_EXERCISE PROMPT_.
According to the JointQ reference page, what is the default value of the group_size parameter?

_DOCUMENT PASSAGE_.
JointQ¶

JointQ Quantizer¶

JointQ `dataclass` ¶

JointQ(name: str = None, num_layers: int = None, calc_quant_error: bool = False, include_layer_names: list[str] = None, exclude_layer_names: list[str] = (lambda: ['lm_head'])(), include_layer_keywords: list[str] = None, exclude_layer_keywords: list[str] = None, target_layer_types: tuple = (lambda: (Linear,))(), hessian_dtype: dtype = torch.float64, module_to_name: dict = dict(), results: dict = dict(), flag_calibration: bool = True, flag_hessian: bool = False, flag_xtx: bool = True, bits: int = 4, symmetric: bool = False, group_size: int = 128, batch_size: Optional[int] = None, log_level: int = 0, device: Optional[device] = None, regularization_lambda: Optional[float] = 0.2, actorder: bool = False, ils_enabled: bool = False, ils_num_iterations: int = 10, ils_num_clones: int = 8, ils_num_channels: Optional[int] = None)

_GIVEN INFORMATION_.
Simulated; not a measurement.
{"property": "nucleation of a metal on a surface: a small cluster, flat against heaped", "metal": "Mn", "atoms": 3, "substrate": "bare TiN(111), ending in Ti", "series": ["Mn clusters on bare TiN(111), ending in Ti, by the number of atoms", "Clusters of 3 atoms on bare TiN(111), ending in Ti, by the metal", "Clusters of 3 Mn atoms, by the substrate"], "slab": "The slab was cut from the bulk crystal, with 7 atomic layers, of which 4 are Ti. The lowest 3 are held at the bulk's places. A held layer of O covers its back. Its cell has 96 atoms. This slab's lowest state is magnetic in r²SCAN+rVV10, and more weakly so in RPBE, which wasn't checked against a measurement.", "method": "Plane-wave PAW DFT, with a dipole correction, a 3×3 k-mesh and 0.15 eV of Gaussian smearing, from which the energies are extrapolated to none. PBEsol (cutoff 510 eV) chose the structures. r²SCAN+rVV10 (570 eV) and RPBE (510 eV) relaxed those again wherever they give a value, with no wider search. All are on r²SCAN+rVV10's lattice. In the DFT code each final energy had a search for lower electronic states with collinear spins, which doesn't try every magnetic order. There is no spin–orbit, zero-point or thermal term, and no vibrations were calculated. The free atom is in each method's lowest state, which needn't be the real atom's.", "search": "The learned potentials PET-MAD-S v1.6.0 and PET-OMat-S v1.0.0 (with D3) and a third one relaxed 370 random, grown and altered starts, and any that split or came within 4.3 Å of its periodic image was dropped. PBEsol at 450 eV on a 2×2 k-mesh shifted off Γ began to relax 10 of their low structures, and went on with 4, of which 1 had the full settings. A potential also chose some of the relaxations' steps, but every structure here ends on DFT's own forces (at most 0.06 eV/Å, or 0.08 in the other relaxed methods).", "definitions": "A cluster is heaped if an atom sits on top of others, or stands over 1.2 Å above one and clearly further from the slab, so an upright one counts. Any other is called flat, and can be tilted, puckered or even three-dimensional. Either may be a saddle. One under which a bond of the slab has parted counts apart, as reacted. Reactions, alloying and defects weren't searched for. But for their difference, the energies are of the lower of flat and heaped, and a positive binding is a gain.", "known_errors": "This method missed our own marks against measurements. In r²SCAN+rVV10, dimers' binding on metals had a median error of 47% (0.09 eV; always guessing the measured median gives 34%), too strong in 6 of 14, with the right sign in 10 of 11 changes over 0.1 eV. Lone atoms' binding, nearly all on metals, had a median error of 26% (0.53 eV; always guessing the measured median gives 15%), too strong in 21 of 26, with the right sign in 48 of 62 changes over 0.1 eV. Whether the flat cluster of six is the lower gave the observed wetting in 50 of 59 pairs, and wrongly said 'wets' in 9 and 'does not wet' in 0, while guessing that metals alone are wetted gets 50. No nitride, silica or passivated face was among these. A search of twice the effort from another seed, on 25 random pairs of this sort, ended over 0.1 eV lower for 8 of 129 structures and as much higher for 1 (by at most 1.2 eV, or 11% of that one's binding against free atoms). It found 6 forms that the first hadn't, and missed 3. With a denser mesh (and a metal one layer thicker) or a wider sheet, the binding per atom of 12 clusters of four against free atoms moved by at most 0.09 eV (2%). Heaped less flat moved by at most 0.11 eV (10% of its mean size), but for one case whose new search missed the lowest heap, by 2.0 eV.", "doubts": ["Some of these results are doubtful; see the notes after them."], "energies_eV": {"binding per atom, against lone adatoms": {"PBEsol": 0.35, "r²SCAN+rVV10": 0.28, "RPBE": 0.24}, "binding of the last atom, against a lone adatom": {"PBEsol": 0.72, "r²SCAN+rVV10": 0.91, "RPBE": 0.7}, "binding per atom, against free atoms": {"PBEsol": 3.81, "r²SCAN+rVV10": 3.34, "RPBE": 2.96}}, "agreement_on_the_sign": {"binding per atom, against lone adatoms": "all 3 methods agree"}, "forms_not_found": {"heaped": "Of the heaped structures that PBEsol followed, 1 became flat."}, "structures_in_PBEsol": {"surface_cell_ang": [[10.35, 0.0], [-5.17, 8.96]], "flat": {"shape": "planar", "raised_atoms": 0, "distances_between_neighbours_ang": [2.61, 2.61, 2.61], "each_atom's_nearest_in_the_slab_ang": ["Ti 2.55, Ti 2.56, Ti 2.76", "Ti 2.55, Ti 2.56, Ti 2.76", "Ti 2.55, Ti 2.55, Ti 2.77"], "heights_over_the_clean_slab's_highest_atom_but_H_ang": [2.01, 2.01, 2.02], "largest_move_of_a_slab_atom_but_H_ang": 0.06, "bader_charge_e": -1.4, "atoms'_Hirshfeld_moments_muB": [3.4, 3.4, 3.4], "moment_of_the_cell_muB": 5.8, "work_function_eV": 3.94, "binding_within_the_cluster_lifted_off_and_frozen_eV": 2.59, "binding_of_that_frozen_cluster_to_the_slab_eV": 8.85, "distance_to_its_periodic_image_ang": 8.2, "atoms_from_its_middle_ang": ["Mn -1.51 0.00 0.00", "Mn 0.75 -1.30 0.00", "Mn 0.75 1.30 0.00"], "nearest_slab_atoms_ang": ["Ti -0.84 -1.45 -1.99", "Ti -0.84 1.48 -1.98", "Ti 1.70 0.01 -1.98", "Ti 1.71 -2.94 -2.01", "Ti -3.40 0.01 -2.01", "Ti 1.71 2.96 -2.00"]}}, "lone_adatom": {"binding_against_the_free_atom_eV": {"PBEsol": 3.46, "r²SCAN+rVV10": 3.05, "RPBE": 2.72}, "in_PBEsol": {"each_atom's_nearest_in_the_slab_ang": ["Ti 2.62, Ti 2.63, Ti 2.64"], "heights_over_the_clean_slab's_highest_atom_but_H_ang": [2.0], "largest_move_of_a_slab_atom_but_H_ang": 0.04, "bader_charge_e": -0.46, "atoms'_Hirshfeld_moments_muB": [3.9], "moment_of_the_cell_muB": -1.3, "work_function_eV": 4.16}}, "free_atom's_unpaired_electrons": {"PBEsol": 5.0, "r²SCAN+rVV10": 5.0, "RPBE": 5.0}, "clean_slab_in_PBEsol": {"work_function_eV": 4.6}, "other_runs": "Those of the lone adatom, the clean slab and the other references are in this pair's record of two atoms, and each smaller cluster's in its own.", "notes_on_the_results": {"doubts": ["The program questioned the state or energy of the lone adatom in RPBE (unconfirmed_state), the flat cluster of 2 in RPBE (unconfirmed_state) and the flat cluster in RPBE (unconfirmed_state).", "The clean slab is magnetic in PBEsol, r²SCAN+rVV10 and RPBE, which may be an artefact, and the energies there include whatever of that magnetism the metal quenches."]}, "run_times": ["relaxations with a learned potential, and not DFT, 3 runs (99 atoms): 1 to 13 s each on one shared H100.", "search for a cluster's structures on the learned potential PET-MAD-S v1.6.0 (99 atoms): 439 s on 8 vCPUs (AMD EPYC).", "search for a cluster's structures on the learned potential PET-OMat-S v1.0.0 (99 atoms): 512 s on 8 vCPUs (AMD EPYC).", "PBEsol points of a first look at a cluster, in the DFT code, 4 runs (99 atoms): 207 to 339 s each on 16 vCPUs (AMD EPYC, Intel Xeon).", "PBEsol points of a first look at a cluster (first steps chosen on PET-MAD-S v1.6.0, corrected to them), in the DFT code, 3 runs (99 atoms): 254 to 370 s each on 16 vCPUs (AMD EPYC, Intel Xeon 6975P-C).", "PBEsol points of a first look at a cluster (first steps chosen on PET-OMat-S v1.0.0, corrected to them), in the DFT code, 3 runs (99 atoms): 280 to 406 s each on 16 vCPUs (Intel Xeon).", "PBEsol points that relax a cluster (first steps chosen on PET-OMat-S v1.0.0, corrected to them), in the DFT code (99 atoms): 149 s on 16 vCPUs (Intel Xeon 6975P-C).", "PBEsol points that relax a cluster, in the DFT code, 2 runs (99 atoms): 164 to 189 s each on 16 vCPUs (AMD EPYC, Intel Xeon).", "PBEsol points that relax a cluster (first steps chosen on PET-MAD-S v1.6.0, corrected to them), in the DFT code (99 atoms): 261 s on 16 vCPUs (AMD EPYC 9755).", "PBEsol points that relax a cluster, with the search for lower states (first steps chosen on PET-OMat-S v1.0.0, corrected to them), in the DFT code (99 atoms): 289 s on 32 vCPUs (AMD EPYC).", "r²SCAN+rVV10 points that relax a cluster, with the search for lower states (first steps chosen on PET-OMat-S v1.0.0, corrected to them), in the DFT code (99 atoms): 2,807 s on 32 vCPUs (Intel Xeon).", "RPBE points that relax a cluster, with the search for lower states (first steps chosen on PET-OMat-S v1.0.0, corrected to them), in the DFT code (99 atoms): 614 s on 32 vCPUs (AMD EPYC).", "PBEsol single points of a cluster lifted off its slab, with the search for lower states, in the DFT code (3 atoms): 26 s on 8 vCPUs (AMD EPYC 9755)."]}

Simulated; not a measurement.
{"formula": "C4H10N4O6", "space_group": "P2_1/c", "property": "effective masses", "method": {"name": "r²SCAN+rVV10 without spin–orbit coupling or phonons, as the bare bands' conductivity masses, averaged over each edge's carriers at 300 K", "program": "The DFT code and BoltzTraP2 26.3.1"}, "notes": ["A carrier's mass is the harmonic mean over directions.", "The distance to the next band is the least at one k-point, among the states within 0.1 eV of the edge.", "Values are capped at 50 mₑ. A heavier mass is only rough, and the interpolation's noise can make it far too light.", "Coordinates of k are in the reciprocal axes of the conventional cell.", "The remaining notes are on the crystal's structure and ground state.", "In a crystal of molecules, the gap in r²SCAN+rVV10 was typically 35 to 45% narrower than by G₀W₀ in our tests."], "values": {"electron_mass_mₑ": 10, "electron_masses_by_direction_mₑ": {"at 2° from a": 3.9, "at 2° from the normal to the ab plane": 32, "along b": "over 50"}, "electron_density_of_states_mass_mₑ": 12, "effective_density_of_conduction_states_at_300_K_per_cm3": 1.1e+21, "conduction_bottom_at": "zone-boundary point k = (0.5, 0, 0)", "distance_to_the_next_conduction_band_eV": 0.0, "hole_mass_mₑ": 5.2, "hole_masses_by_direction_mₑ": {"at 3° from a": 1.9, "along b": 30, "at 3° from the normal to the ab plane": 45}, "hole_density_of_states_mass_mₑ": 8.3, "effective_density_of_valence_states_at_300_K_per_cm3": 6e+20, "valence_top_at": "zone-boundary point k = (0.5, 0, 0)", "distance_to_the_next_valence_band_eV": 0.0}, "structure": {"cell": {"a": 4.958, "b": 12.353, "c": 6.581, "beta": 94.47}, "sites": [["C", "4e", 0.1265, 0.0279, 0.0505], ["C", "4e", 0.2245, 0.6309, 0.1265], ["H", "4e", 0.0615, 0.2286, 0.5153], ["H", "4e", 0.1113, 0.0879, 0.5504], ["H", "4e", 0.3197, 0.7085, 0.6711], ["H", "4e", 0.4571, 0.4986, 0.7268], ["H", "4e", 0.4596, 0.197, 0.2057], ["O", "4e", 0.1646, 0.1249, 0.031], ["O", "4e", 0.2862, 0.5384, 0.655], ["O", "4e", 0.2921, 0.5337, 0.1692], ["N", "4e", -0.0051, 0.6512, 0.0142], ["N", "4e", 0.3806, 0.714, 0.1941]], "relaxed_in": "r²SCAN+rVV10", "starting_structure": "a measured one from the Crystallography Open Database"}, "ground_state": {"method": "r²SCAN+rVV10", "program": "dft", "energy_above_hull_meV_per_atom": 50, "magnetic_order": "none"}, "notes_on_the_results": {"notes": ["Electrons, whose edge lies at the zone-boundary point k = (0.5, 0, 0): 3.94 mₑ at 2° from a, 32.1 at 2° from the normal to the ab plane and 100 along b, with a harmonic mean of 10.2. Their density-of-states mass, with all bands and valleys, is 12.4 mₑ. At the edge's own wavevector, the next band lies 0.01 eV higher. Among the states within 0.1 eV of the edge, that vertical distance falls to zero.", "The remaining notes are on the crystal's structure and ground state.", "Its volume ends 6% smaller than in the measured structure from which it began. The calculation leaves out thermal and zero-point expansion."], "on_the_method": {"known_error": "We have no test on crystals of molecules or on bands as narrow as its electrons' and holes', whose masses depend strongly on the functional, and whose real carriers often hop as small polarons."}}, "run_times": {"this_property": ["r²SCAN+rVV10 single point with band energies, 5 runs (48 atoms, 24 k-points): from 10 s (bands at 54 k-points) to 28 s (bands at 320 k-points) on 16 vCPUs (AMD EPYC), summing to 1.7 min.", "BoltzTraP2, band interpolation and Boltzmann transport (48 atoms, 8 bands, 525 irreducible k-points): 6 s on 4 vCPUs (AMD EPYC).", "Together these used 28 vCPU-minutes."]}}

_ANSWER TO THIS PROBLEM_.
The default value of group_size is 128.